**PROBLEM TO WORK ON**
Retype, exactly as they appear below, the lines between the line holding "Crystal; Symmetry; Method; Result" and the line holding "Ba8IrIn2; C2/m; r²SCAN;", both ends included.

**INFORMATION PROVIDED**
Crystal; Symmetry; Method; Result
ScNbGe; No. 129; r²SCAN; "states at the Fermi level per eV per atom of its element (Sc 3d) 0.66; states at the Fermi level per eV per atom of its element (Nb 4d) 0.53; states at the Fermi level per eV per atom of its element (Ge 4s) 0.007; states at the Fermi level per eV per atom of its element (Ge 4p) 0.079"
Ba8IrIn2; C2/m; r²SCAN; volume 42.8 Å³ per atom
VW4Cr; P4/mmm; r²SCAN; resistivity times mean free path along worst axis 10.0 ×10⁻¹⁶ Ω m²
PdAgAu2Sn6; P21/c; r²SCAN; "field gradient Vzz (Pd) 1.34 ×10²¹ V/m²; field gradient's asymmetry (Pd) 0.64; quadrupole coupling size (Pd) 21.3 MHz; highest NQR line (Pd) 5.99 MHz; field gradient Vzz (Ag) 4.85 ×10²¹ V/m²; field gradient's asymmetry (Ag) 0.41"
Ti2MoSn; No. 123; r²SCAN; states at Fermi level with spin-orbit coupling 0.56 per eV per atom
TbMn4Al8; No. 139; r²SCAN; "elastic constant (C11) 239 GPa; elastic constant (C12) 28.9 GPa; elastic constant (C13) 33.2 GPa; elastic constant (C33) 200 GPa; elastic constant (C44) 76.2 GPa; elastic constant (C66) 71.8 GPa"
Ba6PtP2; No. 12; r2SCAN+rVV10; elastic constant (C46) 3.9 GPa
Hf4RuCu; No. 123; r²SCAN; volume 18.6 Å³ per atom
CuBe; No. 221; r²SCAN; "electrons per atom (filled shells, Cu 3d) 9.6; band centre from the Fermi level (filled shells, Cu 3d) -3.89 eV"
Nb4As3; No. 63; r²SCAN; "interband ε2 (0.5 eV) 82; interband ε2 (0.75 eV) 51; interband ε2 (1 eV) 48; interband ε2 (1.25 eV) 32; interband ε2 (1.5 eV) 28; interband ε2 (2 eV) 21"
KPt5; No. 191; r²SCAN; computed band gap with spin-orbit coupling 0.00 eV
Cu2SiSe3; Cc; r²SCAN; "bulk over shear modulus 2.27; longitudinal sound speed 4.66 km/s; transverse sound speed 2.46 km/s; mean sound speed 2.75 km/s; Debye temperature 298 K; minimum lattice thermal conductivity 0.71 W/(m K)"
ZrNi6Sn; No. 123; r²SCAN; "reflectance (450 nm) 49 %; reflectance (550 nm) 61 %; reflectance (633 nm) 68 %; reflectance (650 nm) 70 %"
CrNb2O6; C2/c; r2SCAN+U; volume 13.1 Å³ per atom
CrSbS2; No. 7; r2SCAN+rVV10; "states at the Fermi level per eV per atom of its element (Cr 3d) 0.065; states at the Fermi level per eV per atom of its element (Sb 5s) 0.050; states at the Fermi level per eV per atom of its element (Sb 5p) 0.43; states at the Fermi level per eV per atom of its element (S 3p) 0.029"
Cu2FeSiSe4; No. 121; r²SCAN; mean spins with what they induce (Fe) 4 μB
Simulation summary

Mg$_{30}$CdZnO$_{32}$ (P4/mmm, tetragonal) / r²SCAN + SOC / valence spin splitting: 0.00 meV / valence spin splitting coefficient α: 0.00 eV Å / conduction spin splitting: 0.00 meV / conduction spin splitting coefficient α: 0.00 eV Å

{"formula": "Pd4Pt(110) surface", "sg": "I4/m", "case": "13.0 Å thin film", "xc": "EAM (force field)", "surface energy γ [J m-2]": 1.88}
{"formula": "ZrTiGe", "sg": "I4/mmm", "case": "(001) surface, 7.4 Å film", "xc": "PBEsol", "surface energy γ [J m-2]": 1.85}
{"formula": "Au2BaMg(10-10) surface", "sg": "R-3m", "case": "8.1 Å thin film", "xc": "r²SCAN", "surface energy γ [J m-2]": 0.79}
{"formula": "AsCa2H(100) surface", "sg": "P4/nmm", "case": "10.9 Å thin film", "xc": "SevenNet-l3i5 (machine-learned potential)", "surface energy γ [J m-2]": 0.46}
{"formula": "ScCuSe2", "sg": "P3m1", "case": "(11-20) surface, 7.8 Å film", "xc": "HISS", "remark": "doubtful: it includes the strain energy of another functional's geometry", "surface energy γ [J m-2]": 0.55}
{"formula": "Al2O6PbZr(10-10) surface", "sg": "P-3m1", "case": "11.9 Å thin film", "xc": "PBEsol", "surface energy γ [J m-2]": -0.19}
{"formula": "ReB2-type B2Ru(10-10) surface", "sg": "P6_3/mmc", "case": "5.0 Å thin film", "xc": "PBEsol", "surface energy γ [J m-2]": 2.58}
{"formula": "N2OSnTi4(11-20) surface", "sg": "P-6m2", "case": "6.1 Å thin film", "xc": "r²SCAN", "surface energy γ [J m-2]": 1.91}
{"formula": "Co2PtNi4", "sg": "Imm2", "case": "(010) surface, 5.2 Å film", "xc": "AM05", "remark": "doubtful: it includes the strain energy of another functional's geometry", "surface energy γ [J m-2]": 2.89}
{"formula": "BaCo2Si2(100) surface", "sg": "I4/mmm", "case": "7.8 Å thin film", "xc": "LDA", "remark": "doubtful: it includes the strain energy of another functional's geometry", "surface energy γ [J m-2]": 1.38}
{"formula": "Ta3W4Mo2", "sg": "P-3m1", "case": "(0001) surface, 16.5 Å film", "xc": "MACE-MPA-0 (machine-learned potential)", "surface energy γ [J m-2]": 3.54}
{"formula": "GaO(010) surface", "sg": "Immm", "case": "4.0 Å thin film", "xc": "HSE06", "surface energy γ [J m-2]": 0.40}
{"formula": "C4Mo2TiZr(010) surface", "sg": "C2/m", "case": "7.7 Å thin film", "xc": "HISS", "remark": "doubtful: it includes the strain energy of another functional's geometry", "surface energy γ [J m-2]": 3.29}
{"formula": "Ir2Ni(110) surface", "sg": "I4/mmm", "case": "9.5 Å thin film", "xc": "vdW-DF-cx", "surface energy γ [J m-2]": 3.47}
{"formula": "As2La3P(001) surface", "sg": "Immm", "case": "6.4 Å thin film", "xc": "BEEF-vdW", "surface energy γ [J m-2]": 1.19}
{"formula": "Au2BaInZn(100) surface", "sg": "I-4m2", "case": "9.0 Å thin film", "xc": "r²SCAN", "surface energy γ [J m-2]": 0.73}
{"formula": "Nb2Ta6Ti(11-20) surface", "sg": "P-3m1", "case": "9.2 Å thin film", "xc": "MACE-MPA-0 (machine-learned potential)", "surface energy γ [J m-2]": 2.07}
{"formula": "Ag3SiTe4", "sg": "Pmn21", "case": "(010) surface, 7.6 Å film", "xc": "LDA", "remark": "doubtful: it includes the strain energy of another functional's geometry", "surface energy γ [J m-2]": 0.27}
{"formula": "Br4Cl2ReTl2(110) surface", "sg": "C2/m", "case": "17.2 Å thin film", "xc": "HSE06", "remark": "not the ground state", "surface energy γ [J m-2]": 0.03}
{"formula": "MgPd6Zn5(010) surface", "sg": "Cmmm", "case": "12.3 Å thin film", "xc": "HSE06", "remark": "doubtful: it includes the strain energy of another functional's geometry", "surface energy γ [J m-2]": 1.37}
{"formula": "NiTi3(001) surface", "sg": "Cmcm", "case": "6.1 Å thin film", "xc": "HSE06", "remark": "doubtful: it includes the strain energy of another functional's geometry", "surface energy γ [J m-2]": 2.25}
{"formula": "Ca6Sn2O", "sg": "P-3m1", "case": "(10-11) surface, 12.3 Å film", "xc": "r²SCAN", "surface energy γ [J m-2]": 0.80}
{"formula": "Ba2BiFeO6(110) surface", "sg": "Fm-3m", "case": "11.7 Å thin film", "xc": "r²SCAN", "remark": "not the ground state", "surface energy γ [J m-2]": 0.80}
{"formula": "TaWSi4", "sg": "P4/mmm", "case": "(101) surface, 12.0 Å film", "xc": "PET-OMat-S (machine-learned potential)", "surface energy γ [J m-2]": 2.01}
...
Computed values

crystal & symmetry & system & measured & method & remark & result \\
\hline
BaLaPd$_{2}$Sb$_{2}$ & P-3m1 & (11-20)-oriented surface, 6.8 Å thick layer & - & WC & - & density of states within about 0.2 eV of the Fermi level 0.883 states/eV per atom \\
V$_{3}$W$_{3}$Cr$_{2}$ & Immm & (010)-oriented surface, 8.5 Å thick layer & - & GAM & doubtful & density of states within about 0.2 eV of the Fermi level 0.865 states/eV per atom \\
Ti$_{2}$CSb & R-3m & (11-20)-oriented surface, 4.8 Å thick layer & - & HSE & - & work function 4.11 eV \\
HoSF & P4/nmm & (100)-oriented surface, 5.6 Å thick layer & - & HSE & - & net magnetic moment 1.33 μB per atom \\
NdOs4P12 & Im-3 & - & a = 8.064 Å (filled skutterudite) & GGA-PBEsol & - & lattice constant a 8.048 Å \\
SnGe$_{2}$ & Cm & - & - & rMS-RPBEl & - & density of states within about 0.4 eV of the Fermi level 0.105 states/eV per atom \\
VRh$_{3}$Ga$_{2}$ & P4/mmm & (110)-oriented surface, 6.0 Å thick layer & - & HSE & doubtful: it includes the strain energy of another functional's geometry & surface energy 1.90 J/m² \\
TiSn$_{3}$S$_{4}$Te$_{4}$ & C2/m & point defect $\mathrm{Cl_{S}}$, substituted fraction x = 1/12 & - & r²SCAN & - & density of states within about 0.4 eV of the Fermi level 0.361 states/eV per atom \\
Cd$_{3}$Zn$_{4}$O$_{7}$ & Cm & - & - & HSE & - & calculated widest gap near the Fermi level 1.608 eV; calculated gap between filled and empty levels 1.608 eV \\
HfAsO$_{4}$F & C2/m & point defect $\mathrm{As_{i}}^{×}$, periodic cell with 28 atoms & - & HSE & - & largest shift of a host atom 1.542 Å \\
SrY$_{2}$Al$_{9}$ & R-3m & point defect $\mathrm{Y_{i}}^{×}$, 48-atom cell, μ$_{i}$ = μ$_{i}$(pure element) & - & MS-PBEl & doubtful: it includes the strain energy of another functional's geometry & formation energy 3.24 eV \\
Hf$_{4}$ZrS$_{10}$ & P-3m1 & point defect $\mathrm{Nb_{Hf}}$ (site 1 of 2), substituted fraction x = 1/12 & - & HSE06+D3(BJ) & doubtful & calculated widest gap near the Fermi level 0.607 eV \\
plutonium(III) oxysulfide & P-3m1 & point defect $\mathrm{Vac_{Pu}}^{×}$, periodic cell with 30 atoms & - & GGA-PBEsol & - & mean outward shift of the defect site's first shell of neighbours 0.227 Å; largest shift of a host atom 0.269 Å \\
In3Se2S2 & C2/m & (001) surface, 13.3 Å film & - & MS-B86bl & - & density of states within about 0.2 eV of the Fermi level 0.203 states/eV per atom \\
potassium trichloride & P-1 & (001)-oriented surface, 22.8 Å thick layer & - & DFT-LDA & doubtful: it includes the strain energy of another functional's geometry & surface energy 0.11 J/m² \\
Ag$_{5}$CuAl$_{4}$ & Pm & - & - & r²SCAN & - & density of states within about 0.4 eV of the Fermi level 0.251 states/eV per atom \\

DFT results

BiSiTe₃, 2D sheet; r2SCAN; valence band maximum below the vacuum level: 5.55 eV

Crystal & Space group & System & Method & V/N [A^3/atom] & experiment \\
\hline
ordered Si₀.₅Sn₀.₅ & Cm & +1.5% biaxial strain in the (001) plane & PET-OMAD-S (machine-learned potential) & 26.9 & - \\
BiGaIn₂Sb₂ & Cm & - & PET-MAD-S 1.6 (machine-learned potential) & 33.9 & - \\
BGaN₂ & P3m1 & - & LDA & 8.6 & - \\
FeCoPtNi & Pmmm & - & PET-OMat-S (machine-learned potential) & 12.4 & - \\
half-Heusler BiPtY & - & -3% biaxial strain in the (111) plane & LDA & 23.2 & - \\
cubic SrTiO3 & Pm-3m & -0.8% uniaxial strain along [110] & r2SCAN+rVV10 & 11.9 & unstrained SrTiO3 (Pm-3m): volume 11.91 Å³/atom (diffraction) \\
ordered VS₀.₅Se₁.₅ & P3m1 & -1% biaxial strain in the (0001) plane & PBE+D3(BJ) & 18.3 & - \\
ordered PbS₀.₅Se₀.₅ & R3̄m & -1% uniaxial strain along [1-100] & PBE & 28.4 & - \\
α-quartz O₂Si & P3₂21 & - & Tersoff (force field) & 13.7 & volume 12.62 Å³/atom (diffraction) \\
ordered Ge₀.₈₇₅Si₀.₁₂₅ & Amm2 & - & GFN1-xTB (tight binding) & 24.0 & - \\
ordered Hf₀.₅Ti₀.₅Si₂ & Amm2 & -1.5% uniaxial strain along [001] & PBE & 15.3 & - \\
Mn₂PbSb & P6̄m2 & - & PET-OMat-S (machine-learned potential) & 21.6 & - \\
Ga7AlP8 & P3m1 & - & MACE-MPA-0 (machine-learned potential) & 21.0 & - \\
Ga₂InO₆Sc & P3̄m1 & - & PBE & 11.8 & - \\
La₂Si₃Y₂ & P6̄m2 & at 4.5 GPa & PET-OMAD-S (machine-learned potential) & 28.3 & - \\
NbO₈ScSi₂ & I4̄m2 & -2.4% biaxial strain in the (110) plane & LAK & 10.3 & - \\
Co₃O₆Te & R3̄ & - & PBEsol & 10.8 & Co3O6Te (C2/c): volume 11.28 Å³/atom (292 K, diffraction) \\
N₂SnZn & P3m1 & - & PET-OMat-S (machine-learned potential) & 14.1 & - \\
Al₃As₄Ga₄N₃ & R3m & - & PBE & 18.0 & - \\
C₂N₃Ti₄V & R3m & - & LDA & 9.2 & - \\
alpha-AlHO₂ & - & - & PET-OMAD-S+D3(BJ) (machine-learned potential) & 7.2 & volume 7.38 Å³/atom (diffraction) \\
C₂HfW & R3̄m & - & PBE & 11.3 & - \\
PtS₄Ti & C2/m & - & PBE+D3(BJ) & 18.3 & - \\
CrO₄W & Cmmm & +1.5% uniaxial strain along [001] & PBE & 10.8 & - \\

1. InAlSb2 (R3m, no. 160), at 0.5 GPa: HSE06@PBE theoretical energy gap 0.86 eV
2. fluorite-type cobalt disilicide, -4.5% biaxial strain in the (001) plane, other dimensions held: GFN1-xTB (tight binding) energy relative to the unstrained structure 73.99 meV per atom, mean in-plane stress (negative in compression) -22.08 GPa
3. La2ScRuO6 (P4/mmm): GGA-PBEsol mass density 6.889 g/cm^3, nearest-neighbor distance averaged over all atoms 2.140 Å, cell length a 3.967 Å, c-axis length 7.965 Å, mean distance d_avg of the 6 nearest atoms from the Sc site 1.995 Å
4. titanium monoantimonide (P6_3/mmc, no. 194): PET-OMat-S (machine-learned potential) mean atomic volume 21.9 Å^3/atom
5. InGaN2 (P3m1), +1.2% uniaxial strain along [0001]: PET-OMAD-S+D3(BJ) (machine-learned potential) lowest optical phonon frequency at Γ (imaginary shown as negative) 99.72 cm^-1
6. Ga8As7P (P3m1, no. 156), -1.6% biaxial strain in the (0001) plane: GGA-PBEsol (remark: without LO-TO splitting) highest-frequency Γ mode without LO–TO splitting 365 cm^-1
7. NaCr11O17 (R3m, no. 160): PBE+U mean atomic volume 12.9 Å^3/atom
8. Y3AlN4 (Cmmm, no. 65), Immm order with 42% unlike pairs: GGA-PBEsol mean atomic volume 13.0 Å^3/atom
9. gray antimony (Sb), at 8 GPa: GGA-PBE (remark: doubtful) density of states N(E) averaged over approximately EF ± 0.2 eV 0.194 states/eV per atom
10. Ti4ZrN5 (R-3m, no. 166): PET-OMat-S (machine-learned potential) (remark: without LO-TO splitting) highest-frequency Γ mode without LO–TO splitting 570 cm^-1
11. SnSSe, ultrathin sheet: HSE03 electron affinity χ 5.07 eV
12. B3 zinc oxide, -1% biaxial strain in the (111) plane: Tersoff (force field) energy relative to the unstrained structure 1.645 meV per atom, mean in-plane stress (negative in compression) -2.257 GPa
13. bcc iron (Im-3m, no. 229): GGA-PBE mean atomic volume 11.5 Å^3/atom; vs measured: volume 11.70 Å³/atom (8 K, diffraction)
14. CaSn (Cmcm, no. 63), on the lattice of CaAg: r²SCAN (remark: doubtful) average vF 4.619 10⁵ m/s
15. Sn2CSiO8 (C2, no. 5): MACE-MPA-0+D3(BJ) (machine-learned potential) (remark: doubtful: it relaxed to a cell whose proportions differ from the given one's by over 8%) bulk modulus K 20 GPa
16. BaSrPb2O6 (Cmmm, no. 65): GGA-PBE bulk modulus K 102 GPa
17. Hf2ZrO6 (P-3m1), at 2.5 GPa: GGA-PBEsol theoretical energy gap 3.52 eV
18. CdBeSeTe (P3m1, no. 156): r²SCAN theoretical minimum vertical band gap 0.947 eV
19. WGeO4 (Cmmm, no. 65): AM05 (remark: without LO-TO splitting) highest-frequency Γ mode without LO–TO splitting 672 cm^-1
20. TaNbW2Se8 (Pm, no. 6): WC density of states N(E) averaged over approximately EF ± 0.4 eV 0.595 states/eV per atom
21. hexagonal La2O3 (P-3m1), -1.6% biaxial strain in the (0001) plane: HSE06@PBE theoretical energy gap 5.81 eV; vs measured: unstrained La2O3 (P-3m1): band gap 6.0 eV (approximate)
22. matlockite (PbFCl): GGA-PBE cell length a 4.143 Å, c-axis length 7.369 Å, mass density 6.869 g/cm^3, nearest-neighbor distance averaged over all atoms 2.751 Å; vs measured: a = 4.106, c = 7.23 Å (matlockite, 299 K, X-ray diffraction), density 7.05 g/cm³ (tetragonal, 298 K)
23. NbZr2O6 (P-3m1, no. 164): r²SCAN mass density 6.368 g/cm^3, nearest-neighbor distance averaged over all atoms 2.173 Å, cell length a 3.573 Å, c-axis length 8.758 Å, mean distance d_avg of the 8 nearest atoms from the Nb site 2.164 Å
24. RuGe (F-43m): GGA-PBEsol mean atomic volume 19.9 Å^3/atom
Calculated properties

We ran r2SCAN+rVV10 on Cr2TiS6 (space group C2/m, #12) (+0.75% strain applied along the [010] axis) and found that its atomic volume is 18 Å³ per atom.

**ANSWER SPACE**
Crystal; Symmetry; Method; Result
ScNbGe; No. 129; r²SCAN; "states at the Fermi level per eV per atom of its element (Sc 3d) 0.66; states at the Fermi level per eV per atom of its element (Nb 4d) 0.53; states at the Fermi level per eV per atom of its element (Ge 4s) 0.007; states at the Fermi level per eV per atom of its element (Ge 4p) 0.079"
Ba8IrIn2; C2/m; r²SCAN; volume 42.8 Å³ per atom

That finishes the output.